> _EXERCISE BRIEF_: Of all the lines below, output only those starting at the one with "7. AlInSbBi (Pmm2), -2.4%" and ending at the one with "14. HfTaNbCu (F4̄3m): r2SCAN", both ends included, exactly as written.

[DATASET ENTRIES]

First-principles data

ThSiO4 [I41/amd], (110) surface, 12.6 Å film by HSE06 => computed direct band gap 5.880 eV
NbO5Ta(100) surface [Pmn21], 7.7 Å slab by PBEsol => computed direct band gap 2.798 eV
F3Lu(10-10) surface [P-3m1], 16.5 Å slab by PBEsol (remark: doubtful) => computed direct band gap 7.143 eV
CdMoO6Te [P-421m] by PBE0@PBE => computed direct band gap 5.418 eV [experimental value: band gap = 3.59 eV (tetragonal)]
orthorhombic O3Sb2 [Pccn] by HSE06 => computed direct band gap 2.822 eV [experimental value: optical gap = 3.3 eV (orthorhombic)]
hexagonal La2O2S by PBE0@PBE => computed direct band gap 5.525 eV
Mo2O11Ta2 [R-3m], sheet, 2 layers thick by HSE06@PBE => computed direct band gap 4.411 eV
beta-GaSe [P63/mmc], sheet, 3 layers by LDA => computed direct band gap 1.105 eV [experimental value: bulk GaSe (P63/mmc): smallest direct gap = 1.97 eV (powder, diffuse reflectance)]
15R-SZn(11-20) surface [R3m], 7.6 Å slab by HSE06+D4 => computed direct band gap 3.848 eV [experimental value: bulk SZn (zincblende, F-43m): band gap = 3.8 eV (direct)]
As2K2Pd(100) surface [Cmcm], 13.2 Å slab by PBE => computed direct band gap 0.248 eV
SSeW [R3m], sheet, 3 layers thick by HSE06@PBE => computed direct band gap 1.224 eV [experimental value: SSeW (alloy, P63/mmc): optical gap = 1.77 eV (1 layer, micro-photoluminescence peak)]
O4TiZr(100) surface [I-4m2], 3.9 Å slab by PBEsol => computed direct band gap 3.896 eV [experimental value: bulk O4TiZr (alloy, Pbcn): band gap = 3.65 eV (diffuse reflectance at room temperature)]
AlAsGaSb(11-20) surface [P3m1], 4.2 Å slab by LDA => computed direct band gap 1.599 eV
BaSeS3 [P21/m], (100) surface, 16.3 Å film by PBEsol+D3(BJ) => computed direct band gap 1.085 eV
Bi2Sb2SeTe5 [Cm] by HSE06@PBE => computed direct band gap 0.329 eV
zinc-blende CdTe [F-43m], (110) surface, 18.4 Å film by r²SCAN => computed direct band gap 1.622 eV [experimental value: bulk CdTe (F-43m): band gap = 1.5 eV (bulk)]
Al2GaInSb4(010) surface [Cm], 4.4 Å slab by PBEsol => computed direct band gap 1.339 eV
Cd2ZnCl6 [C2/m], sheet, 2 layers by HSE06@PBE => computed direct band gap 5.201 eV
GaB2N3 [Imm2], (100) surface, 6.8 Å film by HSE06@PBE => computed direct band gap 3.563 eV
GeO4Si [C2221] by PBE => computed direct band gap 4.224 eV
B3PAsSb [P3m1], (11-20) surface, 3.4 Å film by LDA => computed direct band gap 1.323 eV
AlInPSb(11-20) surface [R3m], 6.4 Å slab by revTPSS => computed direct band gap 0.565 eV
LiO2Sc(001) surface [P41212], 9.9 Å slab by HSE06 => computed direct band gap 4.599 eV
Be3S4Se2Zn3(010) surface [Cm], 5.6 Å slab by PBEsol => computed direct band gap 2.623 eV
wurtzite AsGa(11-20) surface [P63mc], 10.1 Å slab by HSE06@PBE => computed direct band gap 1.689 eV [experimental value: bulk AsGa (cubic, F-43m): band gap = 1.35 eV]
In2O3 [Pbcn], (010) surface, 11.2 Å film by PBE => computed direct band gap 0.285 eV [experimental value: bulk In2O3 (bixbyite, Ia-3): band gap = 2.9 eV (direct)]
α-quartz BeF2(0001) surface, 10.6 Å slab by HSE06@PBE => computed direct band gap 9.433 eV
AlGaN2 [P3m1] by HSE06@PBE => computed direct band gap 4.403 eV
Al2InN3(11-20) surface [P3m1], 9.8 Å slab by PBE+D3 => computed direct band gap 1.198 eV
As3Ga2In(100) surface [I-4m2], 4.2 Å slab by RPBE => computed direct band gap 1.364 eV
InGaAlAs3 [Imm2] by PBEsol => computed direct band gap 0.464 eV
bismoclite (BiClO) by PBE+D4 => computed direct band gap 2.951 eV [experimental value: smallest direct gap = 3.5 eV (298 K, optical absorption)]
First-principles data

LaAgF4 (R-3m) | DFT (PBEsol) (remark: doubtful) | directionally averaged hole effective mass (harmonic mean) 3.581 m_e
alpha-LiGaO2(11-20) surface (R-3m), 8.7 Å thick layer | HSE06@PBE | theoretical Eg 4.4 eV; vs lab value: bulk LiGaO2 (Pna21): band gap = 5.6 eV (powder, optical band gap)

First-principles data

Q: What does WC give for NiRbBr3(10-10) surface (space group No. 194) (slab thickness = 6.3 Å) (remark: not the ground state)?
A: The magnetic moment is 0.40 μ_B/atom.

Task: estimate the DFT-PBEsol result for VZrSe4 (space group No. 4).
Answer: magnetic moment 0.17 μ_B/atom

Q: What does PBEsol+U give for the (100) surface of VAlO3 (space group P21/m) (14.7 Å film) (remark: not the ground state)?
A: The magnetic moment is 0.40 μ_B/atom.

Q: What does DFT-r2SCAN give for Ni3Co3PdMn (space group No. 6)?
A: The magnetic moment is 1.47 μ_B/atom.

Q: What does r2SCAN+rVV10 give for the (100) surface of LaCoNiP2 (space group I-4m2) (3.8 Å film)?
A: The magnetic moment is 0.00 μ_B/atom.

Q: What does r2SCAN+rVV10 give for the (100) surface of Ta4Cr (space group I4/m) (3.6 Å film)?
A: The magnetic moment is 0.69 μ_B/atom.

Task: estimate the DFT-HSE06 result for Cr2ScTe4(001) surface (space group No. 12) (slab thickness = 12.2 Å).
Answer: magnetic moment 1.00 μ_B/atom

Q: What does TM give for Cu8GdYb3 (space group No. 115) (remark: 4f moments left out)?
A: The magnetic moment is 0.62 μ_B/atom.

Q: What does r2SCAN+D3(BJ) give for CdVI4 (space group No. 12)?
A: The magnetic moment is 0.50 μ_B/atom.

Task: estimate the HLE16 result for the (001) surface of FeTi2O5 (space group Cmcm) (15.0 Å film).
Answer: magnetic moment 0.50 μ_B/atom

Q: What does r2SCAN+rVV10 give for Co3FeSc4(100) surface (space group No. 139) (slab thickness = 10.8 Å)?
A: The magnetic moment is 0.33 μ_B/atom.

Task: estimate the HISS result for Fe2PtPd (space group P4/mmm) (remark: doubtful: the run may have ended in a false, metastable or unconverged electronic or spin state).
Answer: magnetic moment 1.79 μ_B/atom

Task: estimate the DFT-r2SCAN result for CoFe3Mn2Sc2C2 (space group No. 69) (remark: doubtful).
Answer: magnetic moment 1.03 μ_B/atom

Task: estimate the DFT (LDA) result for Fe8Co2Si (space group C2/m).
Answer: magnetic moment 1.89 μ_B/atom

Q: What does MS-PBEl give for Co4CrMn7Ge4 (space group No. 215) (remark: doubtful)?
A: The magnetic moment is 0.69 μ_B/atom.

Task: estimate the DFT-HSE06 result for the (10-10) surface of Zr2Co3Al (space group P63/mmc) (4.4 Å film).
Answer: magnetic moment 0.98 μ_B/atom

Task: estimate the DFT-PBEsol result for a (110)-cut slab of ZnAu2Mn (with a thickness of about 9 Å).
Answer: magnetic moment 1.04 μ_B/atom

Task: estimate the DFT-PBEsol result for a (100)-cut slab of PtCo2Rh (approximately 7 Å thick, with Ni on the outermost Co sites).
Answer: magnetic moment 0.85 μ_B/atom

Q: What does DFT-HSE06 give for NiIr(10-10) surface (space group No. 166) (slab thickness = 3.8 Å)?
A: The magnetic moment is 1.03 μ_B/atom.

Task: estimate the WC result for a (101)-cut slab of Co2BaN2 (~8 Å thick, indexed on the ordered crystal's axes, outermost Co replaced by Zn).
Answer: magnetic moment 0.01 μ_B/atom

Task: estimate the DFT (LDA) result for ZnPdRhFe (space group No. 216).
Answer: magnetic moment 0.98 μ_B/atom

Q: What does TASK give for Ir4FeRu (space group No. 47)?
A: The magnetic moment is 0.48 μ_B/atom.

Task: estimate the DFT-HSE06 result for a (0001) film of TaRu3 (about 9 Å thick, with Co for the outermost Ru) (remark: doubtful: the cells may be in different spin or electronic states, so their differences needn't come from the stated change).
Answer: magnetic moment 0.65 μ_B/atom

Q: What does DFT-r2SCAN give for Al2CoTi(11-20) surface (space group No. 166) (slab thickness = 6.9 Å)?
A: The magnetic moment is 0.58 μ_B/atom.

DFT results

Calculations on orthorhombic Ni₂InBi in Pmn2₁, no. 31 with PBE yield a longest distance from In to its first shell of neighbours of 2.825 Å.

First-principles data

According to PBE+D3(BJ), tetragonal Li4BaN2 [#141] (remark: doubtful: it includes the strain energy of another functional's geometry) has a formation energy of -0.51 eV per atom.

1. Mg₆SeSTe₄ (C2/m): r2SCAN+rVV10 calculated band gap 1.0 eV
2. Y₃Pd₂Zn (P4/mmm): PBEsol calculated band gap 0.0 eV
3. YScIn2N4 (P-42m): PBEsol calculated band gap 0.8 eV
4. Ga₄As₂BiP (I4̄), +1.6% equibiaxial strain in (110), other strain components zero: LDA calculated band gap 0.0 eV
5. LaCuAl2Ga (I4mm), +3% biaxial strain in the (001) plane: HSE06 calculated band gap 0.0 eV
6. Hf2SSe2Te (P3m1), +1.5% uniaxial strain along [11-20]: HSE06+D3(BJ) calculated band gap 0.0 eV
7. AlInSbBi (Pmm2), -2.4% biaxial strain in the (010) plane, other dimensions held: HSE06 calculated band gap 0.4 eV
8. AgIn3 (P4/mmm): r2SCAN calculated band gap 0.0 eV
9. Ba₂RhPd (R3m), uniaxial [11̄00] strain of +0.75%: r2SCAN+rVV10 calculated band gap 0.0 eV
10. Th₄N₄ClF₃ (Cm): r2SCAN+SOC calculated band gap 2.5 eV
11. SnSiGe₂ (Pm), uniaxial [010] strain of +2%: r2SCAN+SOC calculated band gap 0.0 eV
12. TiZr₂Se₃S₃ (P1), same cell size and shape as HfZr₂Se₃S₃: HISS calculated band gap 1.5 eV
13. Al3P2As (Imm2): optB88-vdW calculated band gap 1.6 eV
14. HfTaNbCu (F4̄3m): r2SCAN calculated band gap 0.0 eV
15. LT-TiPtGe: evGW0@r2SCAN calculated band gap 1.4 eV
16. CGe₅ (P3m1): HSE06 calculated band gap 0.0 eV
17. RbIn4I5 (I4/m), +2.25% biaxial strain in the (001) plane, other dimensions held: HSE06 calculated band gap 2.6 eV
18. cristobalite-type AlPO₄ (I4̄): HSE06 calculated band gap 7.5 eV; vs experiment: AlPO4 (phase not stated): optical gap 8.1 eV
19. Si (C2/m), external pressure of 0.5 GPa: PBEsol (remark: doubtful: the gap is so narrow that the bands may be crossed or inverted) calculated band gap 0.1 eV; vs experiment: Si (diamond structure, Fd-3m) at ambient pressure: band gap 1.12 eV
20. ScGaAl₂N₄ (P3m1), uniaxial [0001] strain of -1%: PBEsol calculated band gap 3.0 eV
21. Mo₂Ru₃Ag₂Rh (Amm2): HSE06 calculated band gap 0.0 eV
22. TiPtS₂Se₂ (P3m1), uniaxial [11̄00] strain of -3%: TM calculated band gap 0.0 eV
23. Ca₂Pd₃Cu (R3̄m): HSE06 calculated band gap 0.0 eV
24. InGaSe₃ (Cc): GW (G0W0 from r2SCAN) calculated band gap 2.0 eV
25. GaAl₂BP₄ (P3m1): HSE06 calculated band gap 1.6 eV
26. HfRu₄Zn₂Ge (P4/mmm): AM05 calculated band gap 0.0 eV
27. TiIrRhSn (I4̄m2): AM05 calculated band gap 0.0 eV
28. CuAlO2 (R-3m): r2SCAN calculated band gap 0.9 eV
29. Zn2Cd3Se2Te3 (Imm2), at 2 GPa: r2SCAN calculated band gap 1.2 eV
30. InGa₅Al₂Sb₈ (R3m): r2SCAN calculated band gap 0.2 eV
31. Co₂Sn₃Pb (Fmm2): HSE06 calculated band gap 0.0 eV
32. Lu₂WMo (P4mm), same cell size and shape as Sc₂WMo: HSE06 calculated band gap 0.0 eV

[/DATASET ENTRIES]

> _ANSWER AREA_:
7. AlInSbBi (Pmm2), -2.4% biaxial strain in the (010) plane, other dimensions held: HSE06 calculated band gap 0.4 eV
8. AgIn3 (P4/mmm): r2SCAN calculated band gap 0.0 eV
9. Ba₂RhPd (R3m), uniaxial [11̄00] strain of +0.75%: r2SCAN+rVV10 calculated band gap 0.0 eV
10. Th₄N₄ClF₃ (Cm): r2SCAN+SOC calculated band gap 2.5 eV
11. SnSiGe₂ (Pm), uniaxial [010] strain of +2%: r2SCAN+SOC calculated band gap 0.0 eV
12. TiZr₂Se₃S₃ (P1), same cell size and shape as HfZr₂Se₃S₃: HISS calculated band gap 1.5 eV
13. Al3P2As (Imm2): optB88-vdW calculated band gap 1.6 eV
14. HfTaNbCu (F4̄3m): r2SCAN calculated band gap 0.0 eV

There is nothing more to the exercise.